ACTION ITEM: Ed will work with Paul Fogel to recast the WG’s charge in light of the Board discussion.
4.     Update on the discovery interface working group, John Butler
a.     Due to time constraints, John will submit report in writing. See report below.
5.     Discussion—volume duplication within HT, Ed van Gemert
a.     Discussion postponed.
b.     Addendum. After the meeting, Ed writes: “I was planning on making a pitch to the SAB to establish a group to evaluate the issues of de-duplication of files within HathiTrust. John Wilkin had laid out a draft charge for the review of duplicates in the ‘Dear Ed’ letter of 27 April, 2009. I would like for us to have this discussion at an upcoming meeting. As part of our implementation of a new resource discovery tool at Wisconsin, we’ve done some of the work that would be needed. We think we could assist a larger effort. I'll make my pitch at a later date.”
6.     New business: ingest reporting
a.     Discussion postponed.
b.     Addendum. After the meeting, Ed writes: “Wisconsin is looking at what is required to outline a process for designing an ingest reporting system. We intend to consult with and work with any interested HathiTrust partner libraries. Our programmers are initiating this work now.”
7.     New business: extend access to restricted resources for users with print disabilities
a.     Discussion postponed.
b.     Addendum. After the meeting, Ed writes: “The CIC library directors will be discussing all of the issues of expanding accessibility services to HT files for users with print disabilities. That discussion will need to include an understanding of costs and timelines, a consideration of several options or approaches for getting the work done, and figure out how best to include identity management staff, legal services, and access services staff from around the CIC. If we decide to tackle this project we would invite and plan to collaborate with any interested HathiTrust partner libraries.”
Adjourned: 3:45pm CST.
Update on the discovery interface working group, John Butler
Discovery Interface Working Group Report

The OCLC development team, with which HathiTrust is collaborating, is completing software development for the HathiTrust data load into WorldCat Local (WCL) and is scheduled to install in late February.  Loading records into the HathiTrust WCL version 1 will begin in March 2010.

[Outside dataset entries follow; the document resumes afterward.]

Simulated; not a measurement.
{"formula": "Ag2GaBS4", "space_group": "I-4", "property": "point defect", "of": {"defect": "S on Ga's site"}, "method": {"name": "HSE06 supercell at one k-point, with the atoms held where r²SCAN left them after a search in PBEsol, and corrected for its size", "program": "VASP 6.6.1, with our DFT code for the band gap and the permittivities, and pydefect 0.10.1 for the correction", "known_error": "This sort of defect wasn't checked systematically, but donors' levels deeper than 0.1 eV were 0.3 eV from measured ones on average, and anion vacancies' 0.5 eV."}, "notes": ["Charges from +3 to −3 were calculated, in a supercell of 48 atoms whose images lie 10.1 Å apart. There, at one mean-value k-point, away from Γ, VASP relaxed 26 defect structures with PBEsol, and then, with r²SCAN, the best at each charge that the defect held. A relaxation stops, often at its first step in the second functional, once it is predicted to gain under 4 meV more in the first or 8 meV in the second, and that gain is counted. One that runs out of steps may have up to 50 meV left. The size correction (after Kumagai and Oba) uses a static permittivity of 9.0 to 9.5 by axis.", "VASP then ran HSE06 on six of the defect's structures and on the perfect cell, with the atoms held. Those are the states that were stable in r²SCAN or might become so, and the hybrid hasn't tested any other charge. The valence-band top is the perfect cell's highest level, moved by r²SCAN's step from its k-point to the true top, and the gap of 2.8 eV is HSE06's by our DFT code.", "Only the nearest neighbours are listed, so longer bonds may be left out.", "The remaining notes are on the crystal's structure and ground state.", "r²SCAN puts Cu's and Ag's filled d levels too high, so such a compound's gap is typically 0.6 to 1.1 eV too narrow, and can close."], "caution": "Some of these results are doubtful; see the notes after them.", "structure": {"cell": {"a": 5.611, "c": 9.543}, "sites": [["Ag", "2a", 0, 0, 0], ["Ag", "2c", 0, 0.5, 0.25], ["Ga", "2b", 0, 0, 0.5], ["B", "2d", 0, 0.5, 0.75], ["S", "8g", 0.1853, 0.2802, 0.637]], "relaxed_in": "r²SCAN", "starting_structure": "a calculated one from the Alexandria database"}, "values": {"host_band_gap_eV": 2.82, "stable_charges": [1, 0, -1, -3], "further_charges_may_be_stable": true, "transition_levels": [{"charges": "+1/0", "above_valence_band_eV": 0.01, "below_conduction_band_eV": 2.81}, {"charges": "0/-1", "above_valence_band_eV": 0.85, "below_conduction_band_eV": 1.96}, {"charges": "-1/-3", "above_valence_band_eV": 1.96, "below_conduction_band_eV": 0.85}]}, "ground_state": {"method": "r²SCAN", "program": "our DFT code", "energy_above_hull_meV_per_atom": 20, "magnetic_order": "none"}, "notes_on_the_results": {"notes": ["As the Fermi level rises through the gap, the defect's charge goes from +1 to 0, then −1, then −3. (+1/0) lies 0.01 eV above the valence-band top and 2.81 eV below the conduction-band bottom. (0/−1) lies 0.85 eV above the valence-band top and 1.96 eV below the conduction-band bottom. (−1/−3) lies 1.96 eV above the valence-band top and 0.85 eV below the conduction-band bottom. It takes more than one electron at once, but there the charge −2 lies 0.04 eV higher, so near that a negative U isn't shown.", "Counting from the valence-band top, the study from r²SCAN's energies, in the same gap, has (+1/0) at 0.19 eV; (0/−1) at 1.02 eV; (−1/−2) at 1.86 eV; (−2/−3) at 1.96 eV.", "At a charge of +1, it has 2 S at 2.07 to 2.22 Å, where Ga had 4 S at 2.29 Å (of which 2 S are now 2.71 to 2.75 Å away), and lies 0.3 Å off the site. At a charge of 0, with one unpaired electron and 38% of the atoms' spin on one S, it has 2 S at 2.07 to 2.23 Å, where Ga had 4 S at 2.29 Å (of which 2 S are now 2.67 to 3.17 Å away), and lies 1.0 Å off the site. At a charge of −1, it has 2 S at 2.12 to 2.15 Å, where Ga had 4 S at 2.29 Å (of which 2 S are now 2.79 to 3.17 Å away), and lies 1.0 Å off the site, and one S atom has moved 0.8 Å away from the defect's site. At a charge of −3, it has 1 S at 2.06 Å and 1 Ag at 2.47 Å, where Ga had 4 S at 2.29 Å (of which 3 S are now 3.02 to 3.68 Å away), and lies 1.9 Å off the site, and 2 Ag atoms have moved 1.6 to 1.9 Å off their sites.", "The level (+1/0) lies so near the valence-band top that the charge +1 may not be stable. HSE06 often makes so wide a gap too narrow, by a few tenths of an eV or, in the widest, by over 2 eV, so levels may lie further from one edge or both than is given, and one just inside the true gap may be missed."]}, "run_times": {"this_property": ["Our DFT code, r²SCAN single point (8 atoms, 4×4×4 k-mesh): 8 s on 4 vCPUs (AMD EPYC).", "Our DFT code, HSE06 single point with band energies (8 atoms, 4×4×4 k-mesh, bands at 1 k-point): 25 s on 16 vCPUs (AMD EPYC).", "Our DFT code, r²SCAN single point with band energies (8 atoms, 5×5×5 k-mesh, bands at 4 k-points): 7 s on 4 vCPUs (AMD EPYC).", "Our DFT code, r²SCAN DFPT Γ-point phonons, permittivity and Born charges with their ground state (8 atoms, 5×5×5 k-mesh, further k-points of its own for the field's response): 21 s on 16 vCPUs (AMD EPYC).", "pydefect, finite-size charge corrections, 35 runs: 2 to 3 s each on 4 vCPUs, summing to 81 s.", "Its runs, timed or not, include those on the perfect crystal, and the semilocal search for the defect's structures."]}}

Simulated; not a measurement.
{"formula": "Ba2MnNbO6", "space_group": "Pnma", "property": "refractive index and optical absorption", "method": {"name": "r²SCAN+U by independent particles, moved to HSE06's gap, without excitons, local fields, phonons or spin–orbit coupling", "program": "dft", "known_error": "We have no test on magnets, and in our tests on 54 other crystals with direct gaps over 1.2 eV, it missed the refractive index measured below the gap by 3% on average."}, "notes": ["In a magnet one shift for all transitions is crude, and those within an ion's own shell, which colour many such crystals, are missing.", "The onsets share the error of HSE06's gap. In our tests on 44 magnetic insulators of 3d metals, HSE06 missed the measured gap, mostly an edge of absorption, by 0.7 eV on average, and was usually too wide.", "The remaining notes are on the crystal's structure and ground state.", "In our tests on oxides, the gap in r²SCAN with a U missed measured ones by 0.5 eV on average, and was about as often too wide as too narrow.", "r²SCAN+U can choose the wrong magnetic order, or give one to a crystal that really has none."], "caution": "The crystal's structure or ground state is in some doubt; see the notes after the results.", "values": {"refractive_index_at_long_wavelengths": 2.22, "electronic_permittivity": 4.93, "refractive_index_at_589_nm": 2.33, "refractive_index_at_589_nm_by_polarisation": {"along a": 2.35, "along b": 2.31, "along c": 2.32}, "birefringence_at_long_wavelengths": 0.028, "birefringence_at_589_nm": 0.039, "abbe_number": 12, "onset_of_direct_absorption_at_1_per_μm_eV": 3.03, "onset_above_band_gap_eV": 0.29, "onset_of_direct_absorption_at_10_per_μm_eV": 3.16, "direct_absorption_at_589_nm_per_μm": 0, "efficiency_of_an_ideal_solar_cell_0.5_μm_thick_by_direct_absorption_percent": 3.8}, "structure": {"cell": {"a": 11.614, "b": 7.953, "c": 5.829}, "sites": [["Ba", "8d", 0.1251, 0.0005, 0.2364], ["Mn", "4c", 0.3738, 0.25, 0.237], ["Nb", "4c", 0.125, 0.25, 0.734], ["O", "4c", 0.0012, 0.25, 0.4817], ["O", "4c", 0.008, 0.25, 0.9663], ["O", "4c", 0.2465, 0.25, 0.9566], ["O", "4c", 0.2502, 0.25, 0.4709], ["O", "8d", 0.1258, 0.5029, 0.7299]], "relaxed_in": "r²SCAN+U (U = 1.7 eV on Mn)", "starting_structure": "a calculated one from the Alexandria database"}, "ground_state": {"method": "r²SCAN+U", "program": "dft", "energy_above_hull_meV_per_atom": 1, "magnetic_order": "antiferromagnetic"}, "notes_on_the_results": {"notes": ["Every transition is moved up by 1.41 eV, which makes the least direct gap 3.01 eV, as in HSE06. The band gap in HSE06 is 2.74 eV, and without phonons nothing is absorbed between the two.", "The transition across r²SCAN+U's least direct gap, at Γ, is forbidden or nearly so: its Kane energy 2|p|²/m is under 0.01 eV. The first transition at that point whose mean Kane energy is 1 eV or more lies 1.72 eV higher.", "Some polarisation reaches 1 per μm at 3.01 eV, and at 3.12 eV all of them do, a spread of 0.11 eV. By axis, it is first reached at 3.01 eV along a, 3.12 eV along b and 3.02 eV along c.", "Up to 10 eV, the mean ε₂, smoothed by 0.1 eV, has peaks of 3.7 at 3.4 eV, 1.3 at 4.5 eV and 7.6 at 6.5 eV.", "Sunlight (AM1.5G) offers 3.6 mA/cm² above the band gap of 2.74 eV, of which a film 500 nm thick on a mirror, with no reflection at its front, absorbs 1.7 by direct transitions. With only the radiative loss of a perfect absorber with that gap, a film's efficiency would be 3.8%.", "The remaining notes are on the crystal's structure and ground state.", "In rougher runs, whose k-points may differ, another magnetic order lies only 2.8 meV per Mn above the one that is given, and has a gap in r²SCAN+U that is about 0.4 eV wider."]}, "run_times": {"this_property": ["HSE06 single point with band energies (40 atoms, 18 k-points, bands at 8 k-points, spin-polarised): 3.8 min on 32 vCPUs (Intel Xeon).", "r²SCAN+U single point with independent-particle optics (40 atoms, 80 k-points, 40-point k-mesh for the optics, 365 bands, k·p interpolation between the k-points, spin-polarised): 6.6 min on 16 vCPUs (Intel Xeon).", "r²SCAN+U single point with independent-particle optics (40 atoms, 80 k-points, 1 k-point for the optics, 136 empty bands, spin-polarised): 7.2 min on 16 vCPUs (Intel Xeon).", "Together these used 5.7 vCPU-hours."]}}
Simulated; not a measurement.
{"formula": "CuNi5Br12", "space_group": "C2/m", "property": "orbital make-up of the electronic states", "method": {"name": "r²SCAN+U+rVV10 (U = 3 eV on Cu and 2.4 eV on Ni), with Löwdin's projections of the states", "program": "our DFT code", "known_error": "In our tests on eleven compounds of Cr to Ni, VASP's U, which acts on other orbitals than our DFT code's, gave the d states 1 to 9 points more of the valence edge, in one made the lowest empty state another band's, and moved the d states' centre up by up to 0.4 eV and the anion's p down by up to 0.6 in the five where those were compared, while another choice of orbitals often changes a share by 10 to 60% of itself."}, "notes": ["Our DFT code projects the states on free atoms' orbitals, made orthogonal by Löwdin's method, and our own script averages over energy, so counts and shares are approximate.", "A shell's centre is the mean energy of the middle 80% of its filled states, over all its element's atoms, and its marks are the means around their 10% and 90% points. Its count includes its share of the bonds, so a formally empty shell has one too.", "Energies are from the valence-band top, and states are counted down to −12 eV, or −17 for Br 4p. A shell may have gaps between its marks, so its centre is a mean and needn't be a level. Weight in a distant band can pull a mark far out, and the centre too.", "The U lowers the filled states of the shell that it acts on and raises the empty ones, so these figures depend on its size.", "The shares of the highest filled and the lowest empty state are means over any states that are degenerate with them. Those within 0.3 eV can differ, since a flatter band nearby can outweigh that state.", "The rest of the states lies in shells that aren't named, such as most elements' outer s, or in no orbital, as between the atoms. Most metals' empty p shells aren't projected on, so their neighbours' counts and shares take in part of that weight.", "These states are calculated without spin–orbit coupling, which would split Br 4p.", "The remaining notes are on the crystal's structure and ground state.", "In our tests on five chlorides and bromides, the gap in r²SCAN with a U was up to 1.5 eV too narrow.", "r²SCAN+U+rVV10 can choose the wrong magnetic order, or give one to a crystal that really has none.", "Where Cu is beyond divalent, the gap and the moments can be false: r²SCAN with a U gave both to LaCuO₃, whose films are paramagnetic metals (Wang et al., arXiv:2504.07369, 2025)."], "caution": "The crystal's structure or ground state is in some doubt; see the notes after the results.", "values": {"filled_shells": {"Cu 3d": {"electrons_per_atom": 9.5, "centre_eV": -3.59, "lower_mark_eV": -4.9, "upper_mark_eV": -1.9}, "Ni 3d": {"electrons_per_atom": 8.3, "centre_eV": -3.59, "lower_mark_eV": -5.4, "upper_mark_eV": -1.9}, "Br 4p": {"electrons_per_atom": 5.5, "centre_eV": -2.32, "lower_mark_eV": -4.6, "upper_mark_eV": -0.6}}, "shares_within_0.3_eV_of_the_valence_band_top_percent": {"Br 4p": 83, "Cu 3d": 11, "Ni 3d": 5, "the rest": 1}, "shares_within_0.3_eV_of_the_conduction_band_bottom_percent": {"Br 4p": 51, "Cu 3d": 46, "Ni 3d": 1, "the rest": 2}, "shares_of_the_highest_filled_state_percent": {"Br 4p": 82, "Cu 3d": 16, "Ni 3d": 2, "the rest": 1}, "shares_of_the_lowest_empty_state_percent": {"Cu 3d": 49, "Br 4p": 48, "Ni 3d": 1, "the rest": 2}, "other_spins_edge_below_the_valence_band_top_eV": 0.1, "other_spins_edge_above_the_conduction_band_bottom_eV": 1.77, "top_and_bottom_have_opposite_spins": false}, "structure": {"cell": {"a": 6.308, "b": 11.055, "c": 12.381, "beta": 99}, "sites": [["Cu", "2a", 0, 0, 0], ["Ni", "2d", 0, 0.5, 0.5], ["Ni", "4g", 0, 0.3305, 0], ["Ni", "4h", 0, 0.1665, 0.5], ["Br", "4i", 0.1302, 0, 0.383], ["Br", "4i", 0.2866, 0, 0.8869], ["Br", "8j", 0.1306, 0.3336, 0.3832], ["Br", "8j", 0.2112, 0.1706, 0.1197]], "relaxed_in": "r²SCAN+U+rVV10 (U = 3 eV on Cu and 2.4 eV on Ni)", "starting_structure": "a calculated one from the Alexandria database"}, "ground_state": {"method": "r²SCAN+U+rVV10", "program": "our DFT code", "energy_above_hull_meV_per_atom": 11, "magnetic_order": "ferrimagnetic"}, "notes_on_the_results": {"notes": ["The remaining notes are on the crystal's structure and ground state.", "The electrons with a U may settle in several states, and this is the lowest that a search found in this cell."]}, "run_times": {"this_property": ["Our DFT code, r²SCAN+U+rVV10 single point with density of states (18 atoms, 108 k-points, 500-point k-mesh for the density of states, spin-polarised): 2.6 min on 16 vCPUs (Intel Xeon)."]}}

Looking towards version 2 of the HathiTrust catalog, the working group has been synthesizing the roadmap discussion it had with the OCLC development team at its joint meeting in Chicago in late November.  There is basic agreement on the goals for development in FY2011, but some concerns about whether the approach OCLC is asserting will provide the "openness" that HathiTrust requires.  Concurrent with those discussion, the working group is beginning to review its scope and the membership it will need as the group’s purview expands beyond bibliographic metadata, to include the integration of other features such as full-text search and the HathiTrust Collection Builder into the user experience. 

Reflecting this broadening scope, the group was renamed: HathiTrust Discovery Interface Working Group.  Also, the HathiTrust Executive Committee approved the proposal to have this working group report to the Strategic Advisory Board (SAB) to ensure stronger alignment between the development and delivery of discovery services with the overall direction of HathiTrust.